Teachers should avoid presenting technology as purely positive; instead, guide students to critique every phase of the lifecycle with data. Research shows that when students collect their own evidence, misconceptions about innovation and recycling fade faster. Use real-world examples (e.g., cobalt mines in Congo, server farms in Iceland) to ground abstract impacts in tangible places.

Successful learning shows when students can explain how a smartphone’s mining, energy use, and disposal each contribute to environmental harm. They should also identify shared responsibility across designers, users, and recyclers.


Watch Out for These Misconceptions

  • During Tech Lifecycle Stations, some students may assume smartphones are ‘clean’ because they are digital.

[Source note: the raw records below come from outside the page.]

N 4.658 0.898 19.334
N 7.768 0.897 19.335
N 0.001 3.584 19.334
N 3.107 3.584 19.334
N 6.216 3.588 19.334
N 1.554 6.277 19.334
N 4.661 6.278 19.335
N 0.003 8.971 19.334
N 1.554 0.897 19.365
Al 6.214 -3.587 19.938
Al 4.661 -0.897 19.94
Al 7.767 -0.897 19.938
Al 6.215 1.794 19.938
Al 1.554 4.484 19.94
Al 4.662 4.485 19.938
Al 7.768 4.485 19.94
Al 0.001 7.175 19.938
Al 3.107 7.174 19.938
Al -0.007 1.798 19.954
Al 3.115 1.798 19.954
Al 1.554 9.858 19.954
N 6.215 -3.588 21.83
N 4.661 -0.897 21.831
N 7.769 -0.897 21.83
N -0.001 1.794 21.839
N 3.109 1.794 21.839
N 6.214 1.793 21.83
N 1.554 4.484 21.831
N 4.661 4.484 21.83
N 7.769 4.485 21.831
N 0 7.176 21.83
N 3.108 7.176 21.83
N 1.554 9.865 21.839
Al 3.109 -1.795 22.436
Al 6.215 -1.794 22.432
Al 1.554 0.897 22.438
Al 4.663 0.896 22.436
Al 7.768 0.897 22.431
Al 0 3.59 22.436
Al 3.108 3.59 22.436
Al 6.214 3.587 22.432
Al 1.554 6.279 22.432
Al 4.661 6.278 22.431
Al 7.766 6.278 22.436
Al -0.001 8.968 22.436
N 7.768 -4.485 24.328
N 3.108 -1.794 24.328
N 6.215 -1.794 24.325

    During Tech Lifecycle Stations, use the mining station’s soil and water samples to show how rare earth extraction disrupts ecosystems, then ask students to map these impacts onto a lifecycle diagram.

  • During Device Footprint Challenge, students might believe all devices have similar environmental costs.

    During Device Footprint Challenge, provide spec sheets and energy meters so pairs calculate watts used by different devices, then compare totals to challenge initial assumptions.

  • During E-Waste Debate Prep, students often think recycling bins solve the problem.

    During E-Waste Debate Prep, show images of landfills in Ghana and incinerators in India to redirect the idea that recycling alone prevents harm, then assign roles to debate actual responsibility chains.